- EXERCISE REQUIREMENTS -
Your answer should consist only of the lines below from the one with "PbCu3 (Pmmn) /" through the one with "CuPt12Re3 (P4/mmm) /", copied exactly.

- EXERCISE DATA -
▬▬▬▬▬▬▬▬▬▬

DFT results

C16H12N2O8PtS4 (P-1), at 2 GPa / r²SCAN+D3(BJ) / a 7.469 angstrom / cell length b 7.805 angstrom / cell length c 8.699 angstrom / D_calc 2.601 g/cm^3 / avg. NN distance r_NN 1.214 angstrom / shortest Pt–neighbor distance in the first coordination shell 2.289 angstrom; vs experimental value: C16H12N2O8PtS4 (P-1): a = 7.701, b = 8.451, c = 8.682 Å (173 K, X-ray diffraction, on the paper's own axes)
Ag3GaTe4 (I-42m) / r2SCAN / a 6.237 angstrom / cell length c 12.67 angstrom / D_calc 6.088 g/cm^3 / avg. NN distance r_NN 2.672 angstrom
AlMn (P4/mmm), +1.5% uniaxial strain along [110] / PBEsol / a 2.752 angstrom / cell length c 3.380 angstrom / D_calc 5.317 g/cm^3 / avg. NN distance r_NN 2.565 angstrom / shortest Mn–neighbor distance in the first coordination shell 2.565 angstrom / longest Mn bond length in the first coordination shell 2.752 angstrom; vs experimental value: unstrained AlMn (P4/mmm): a = 2.773, c = 3.608 Å (powder, synchrotron X-ray diffraction); unstrained AlMn (τ (L1_0), P4/mmm): density 5.2 g/cm³
Sn2Pb3Se5 (I4/mmm), +0.5% biaxial strain in the (001) plane / r2SCAN / a 4.349 angstrom / cell length c 30.57 angstrom / D_calc 7.203 g/cm^3 / avg. NN distance r_NN 3.022 angstrom / shortest Se–neighbor distance in the first coordination shell 2.992 angstrom / longest Se bond length in the first coordination shell 3.142 angstrom
HfN (P63/mmc) / r2SCAN / a 3.133 angstrom / cell length c 5.415 angstrom / D_calc 13.89 g/cm^3 / avg. NN distance r_NN 2.259 angstrom; vs experimental value: HfN (cubic, Fm-3m): density 13.9 g/cm³
InWOBr4 (C2/m) / rev-vdW-DF2 / a 12.94 angstrom / cell length b 3.808 angstrom / cell length c 7.720 angstrom / D_calc 5.827 g/cm^3 / avg. NN distance r_NN 2.459 angstrom / β angle of the conventional unit cell 108.1 deg
Mo4W2Ta3 (P-3m1) / r2SCAN / a 4.521 angstrom / cell length c 8.313 angstrom / D_calc 14.61 g/cm^3 / avg. NN distance r_NN 2.737 angstrom
PbCu3 (Pmmn) / r2SCAN / a 4.210 angstrom / cell length b 5.490 angstrom / cell length c 5.379 angstrom / D_calc 10.63 g/cm^3 / avg. NN distance r_NN 2.571 angstrom / minimum pair distance r_min around Pb sites 2.834 angstrom
HfTe (P4/nmm) / r²SCAN+D3(BJ) / a 3.703 angstrom / cell length c 7.170 angstrom / D_calc 10.34 g/cm^3 / avg. NN distance r_NN 2.926 angstrom / shortest Hf–neighbor distance in the first coordination shell 2.926 angstrom / longest Hf bond length in the first coordination shell 3.135 angstrom
Zn2Cd3STe4 (R3m) / r2SCAN / a 4.407 angstrom / cell length c 54.60 angstrom / D_calc 5.481 g/cm^3 / avg. NN distance r_NN 2.672 angstrom
CuPt12Re3 (P4/mmm) / r2SCAN / a 3.903 angstrom / cell length c 15.65 angstrom / D_calc 20.64 g/cm^3 / avg. NN distance r_NN 2.736 angstrom / shortest Pt–neighbor distance in the first coordination shell 2.698 angstrom / longest Pt bond length in the first coordination shell 2.825 angstrom
Sc6IrCo5 (Cmmm), +4.5% uniaxial strain along [001] / PBEsol / a 4.315 angstrom / cell length b 12.94 angstrom / cell length c 6.464 angstrom / D_calc 6.965 g/cm^3 / avg. NN distance r_NN 2.675 angstrom / shortest Sc–neighbor distance in the first coordination shell 2.669 angstrom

▬▬▬▬▬▬▬▬▬▬

- EXERCISE RESPONSE -
PbCu3 (Pmmn) / r2SCAN / a 4.210 angstrom / cell length b 5.490 angstrom / cell length c 5.379 angstrom / D_calc 10.63 g/cm^3 / avg. NN distance r_NN 2.571 angstrom / minimum pair distance r_min around Pb sites 2.834 angstrom
HfTe (P4/nmm) / r²SCAN+D3(BJ) / a 3.703 angstrom / cell length c 7.170 angstrom / D_calc 10.34 g/cm^3 / avg. NN distance r_NN 2.926 angstrom / shortest Hf–neighbor distance in the first coordination shell 2.926 angstrom / longest Hf bond length in the first coordination shell 3.135 angstrom
Zn2Cd3STe4 (R3m) / r2SCAN / a 4.407 angstrom / cell length c 54.60 angstrom / D_calc 5.481 g/cm^3 / avg. NN distance r_NN 2.672 angstrom
CuPt12Re3 (P4/mmm) / r2SCAN / a 3.903 angstrom / cell length c 15.65 angstrom / D_calc 20.64 g/cm^3 / avg. NN distance r_NN 2.736 angstrom / shortest Pt–neighbor distance in the first coordination shell 2.698 angstrom / longest Pt bond length in the first coordination shell 2.825 angstrom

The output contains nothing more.